In 2011 he died unexpectedly, without a will. This meant that his estate was governed by laws that meant I received a share. I’d never received anything from him before, but this posthumous gift was certainly helpful.

In the workout of the estate, the executor asked if I would like the Jag. Apparently my father had told his last wife that “If anything ever happens to me, Andrew should get this car.” Of course normally I would jump at a one-owner E-Type, but the combination of preferring cash at that point and the emotional shoal of taking possession of the car that my father had bought immediately after divorcing my beloved mother meant that I regretfully passed.
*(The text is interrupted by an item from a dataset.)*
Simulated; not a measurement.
{"formula": "NiMn(PO4)2", "space_group": "R3", "property": "electric field gradients and quadrupole couplings", "method": {"name": "r²SCAN+U (U = 2.4 eV on Ni and 1.7 eV on Mn)", "program": "our DFT code", "known_error": "In our tests on 74 crystals, none a known magnet or with a U, 83 quadrupole couplings lay typically 10% from the measured ones, but small ones can be far off, and in four salts with nearly degenerate d orbitals Fe's Mössbauer splittings were mostly 1.6 to 3 times too large."}, "notes": ["The gradients are for atoms at rest. Vzz is the tensor's principal value of largest size. A coupling is the size of eQVzz/h, for the isotope's tabulated quadrupole moment Q (Stone, IAEA, INDC(NDS)-0833, 2021). A site's number counts its element's sites in the structure's order.", "The gradients are those of the magnetic state, whose order, uneven filling of the orbitals or slight distortion can give a site a gradient or an asymmetry that the structure's symmetry forbids. Where it makes a site's atoms differ, the largest is given. An NQR line leaves out the hyperfine field of that order, which would split it.", "The remaining notes are on the crystal's structure and ground state.", "In our tests on oxides, the gap in r²SCAN with a U missed measured ones by 0.5 eV on average, and was about as often too wide as too narrow.", "r²SCAN+U can choose the wrong magnetic order, or give one to a crystal that really has none."], "caution": "Some of these results are doubtful; see the notes after them.", "values": {"sites": {"Ni1": {"Vzz_1e21_V_per_m2": 0.016, "asymmetry": 0.0, "isotope": "61Ni", "quadrupole_coupling_size_MHz": 0.061, "highest_NQR_line_MHz": 0.03}, "Ni2": {"Vzz_1e21_V_per_m2": 0.54, "asymmetry": 0.0, "isotope": "61Ni", "quadrupole_coupling_size_MHz": 2.13, "highest_NQR_line_MHz": 1.07}, "Ni3": {"Vzz_1e21_V_per_m2": 0.023, "asymmetry": 0.0, "isotope": "61Ni", "quadrupole_coupling_size_MHz": 0.092, "highest_NQR_line_MHz": 0.046}, "Mn1": {"Vzz_1e21_V_per_m2": 0.79, "asymmetry": 0.0, "Vzz_axis": "along c", "isotope": "55Mn", "quadrupole_coupling_size_MHz": 6.33, "highest_NQR_line_MHz": 1.9}, "Mn2": {"Vzz_1e21_V_per_m2": 0.9, "asymmetry": 0.0, "Vzz_axis": "along c", "isotope": "55Mn", "quadrupole_coupling_size_MHz": 7.21, "highest_NQR_line_MHz": 2.16}, "Mn3": {"Vzz_1e21_V_per_m2": 1.0, "asymmetry": 0.0, "Vzz_axis": "along c", "isotope": "55Mn", "quadrupole_coupling_size_MHz": 7.95, "highest_NQR_line_MHz": 2.39}, "P1": {"Vzz_1e21_V_per_m2": -2.66, "asymmetry": 0.32}, "P2": {"Vzz_1e21_V_per_m2": -3.55, "asymmetry": 0.32}, "O1": {"Vzz_1e21_V_per_m2": 9.19, "asymmetry": 0.2, "isotope": "17O", "quadrupole_coupling_size_MHz": 5.69, "highest_NQR_line_MHz": 1.69}, "O2": {"Vzz_1e21_V_per_m2": -11.2, "asymmetry": 0.8, "isotope": "17O", "quadrupole_coupling_size_MHz": 6.91, "highest_NQR_line_MHz": 1.89}, "O3": {"Vzz_1e21_V_per_m2": -11.6, "asymmetry": 0.74, "isotope": "17O", "quadrupole_coupling_size_MHz": 7.2, "highest_NQR_line_MHz": 1.99}, "O4": {"Vzz_1e21_V_per_m2": 12.8, "asymmetry": 0.17, "isotope": "17O", "quadrupole_coupling_size_MHz": 7.93, "highest_NQR_line_MHz": 2.37}, "O5": {"Vzz_1e21_V_per_m2": 12.5, "asymmetry": 0.26, "isotope": "17O", "quadrupole_coupling_size_MHz": 7.72, "highest_NQR_line_MHz": 2.29}, "O6": {"Vzz_1e21_V_per_m2": 12.2, "asymmetry": 0.22, "isotope": "17O", "quadrupole_coupling_size_MHz": 7.53, "highest_NQR_line_MHz": 2.24}, "O7": {"Vzz_1e21_V_per_m2": 10.2, "asymmetry": 0.52, "isotope": "17O", "quadrupole_coupling_size_MHz": 6.34, "highest_NQR_line_MHz": 1.81}, "O8": {"Vzz_1e21_V_per_m2": -10.9, "asymmetry": 0.9, "isotope": "17O", "quadrupole_coupling_size_MHz": 6.73, "highest_NQR_line_MHz": 1.81}}}, "structure": {"cell": {"a": 8.396, "c": 20.152}, "sites": [["Ni", "3a", 0, 0, 0], ["Ni", "3a", 0, 0, 0.1373], ["Ni", "3a", 0, 0, 0.5003], ["Mn", "3a", 0, 0, 0.3574], ["Mn", "3a", 0, 0, 0.6407], ["Mn", "3a", 0, 0, 0.858], ["P", "9b", -0.0032, 0.7103, 0.7477], ["P", "9b", 0.0422, 0.374, 0.9142], ["O", "9b", 0.0122, 0.2102, 0.1842], ["O", "9b", 0.027, 0.1812, 0.9226], ["O", "9b", 0.0186, 0.8401, 0.4228], ["O", "9b", 0.1467, 0.4728, 0.9774], ["O", "9b", 0.1427, 0.6701, 0.479], ["O", "9b", 0.1687, 0.7035, 0.3543], ["O", "9b", 0.1692, 0.6999, 0.7355], ["O", "9b", 0.161, 0.4958, 0.2451]], "relaxed_in": "r²SCAN+U (U = 2.4 eV on Ni and 1.7 eV on Mn)", "starting_structure": "a calculated one from the Materials Project"}, "ground_state": {"method": "r²SCAN+U", "program": "our DFT code", "energy_above_hull_meV_per_atom": 44, "magnetic_order": "ferrimagnetic", "kind_of_order_is_decided_in_this_method": false}, "notes_on_the_results": {"notes": ["By Löwdin's projections, Mn1's d orbitals hold 4.88 electrons, and dxy + dx²−y² − (dxz + dyz)/2 − dz² is +0.03, with z along the axis of Vzz; Mn2's d orbitals hold 4.90 electrons, and dxy + dx²−y² − (dxz + dyz)/2 − dz² is +0.02, with z along the axis of Vzz; Mn3's d orbitals hold 4.88 electrons, and dxy + dx²−y² − (dxz + dyz)/2 − dz² is +0.03, with z along the axis of Vzz. These counts move charge from anions to cations, so they compare only between sites with like neighbours, and to about 0.03 electron. A positive imbalance makes Vzz more positive, but uneven p orbitals, which aren't counted, often outweigh it.", "The gradient at Ni1, Ni2 and Ni3 is less sure than the known error says. In our repeats of gradients over 0.3 × 10²¹ V/m² that passed our other checks, our DFT code's and VASP's sizes differed by over a quarter at 17 of 48 sites of Ni and 12 of 44 of Ir, against 4% of all others.", "Where the asymmetry is near 1, Vzz's sign and axis say little.", "The remaining notes are on the crystal's structure and ground state.", "The magnetic order is undecided, since the lowest states are too close to rank with confidence.", "The gap depends on the order: in r²SCAN+U and on the same k-points, another state, with opposed spins and no net moment, has a gap that is 0.13 eV narrower."]}, "run_times": {"this_property": ["Our DFT code, r²SCAN+U single point with electric field gradients (36 atoms, 128 k-points, spin-polarised): 1.7 min on 16 vCPUs (AMD EPYC).", "Our DFT code, r²SCAN+U single point (36 atoms, 128 k-points, spin-polarised): 2.3 min on 16 vCPUs (AMD EPYC).", "Together these used 64 vCPU-minutes."]}}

My five half-brothers, whom I also barely knew, sorted out the Jag amongst the many cars (mostly charming semi-derelict 1970s American monsters) between them, and I took the cash.

Fast forward to earlier this year and two of the brothers had taken the Jag and cleaned it up, but were stumped at going any further with it. Whether a function of not having the time, expertise, or finances to get it up and running, they asked if I wanted to buy it. After much teeth-gnashing and spousal support, I did, and this is where the archeology begins.

I didn’t really know my father at all, but when I first went to see the car in his widow’s garage, my heart sank, and I felt an immediate connection to him. Because parked outside of the bay that held the E-Type was a rusted-out late-70s XJ12 sedan with a destroyed interior. Now, no car guy buys that car for the car itself. He buys it for what it can contribute to the project car. And the only thing that XJ12 could contribute was the engine. If I had an E-Type with a serious engine problem I would try to buy a cheap sedan with the same motor to offer up vital organs. I presumed that’s what my father – a man who surely understood both organ donations and project cars – had done. And it meant I was in for a world of hurt, where “hurt” includes dropping actual V12 engines on your toes.

Nevertheless, I bought it, picked it up, and then began getting my hands dirty on a car that, it appears, has never been worked on by anyone but my late estranged father, and me. In fact, with 49,000 miles on the clock, fully worn brake pads, filthy air filters, original green brake fluid, and lead plugs in the dashpot screws, it looks to me like it’s never been worked on by anyone at all.

Except it has. The right flank of the engine compartment has been taken apart. The clutch master cylinder is empty. And while a new battery brings all the electrics to life, it won’t turn over on the key. What I like to call forensic mechanic work now commences. Think of it like CSI, but the crime scene is an old car. And the perp was my dad.

Somewhere in my head, those car commercials play. You know the ones: a father and his son look lovingly at their project car while, in the foreground, and artfully-displayed oil filter box sits, reflecting all the bonding and machisimo and happiness that cross-generational mechanical work implies.

But I’m doing this one solo. And, worryingly, I don’t have an XJ12 donor car in the driveway.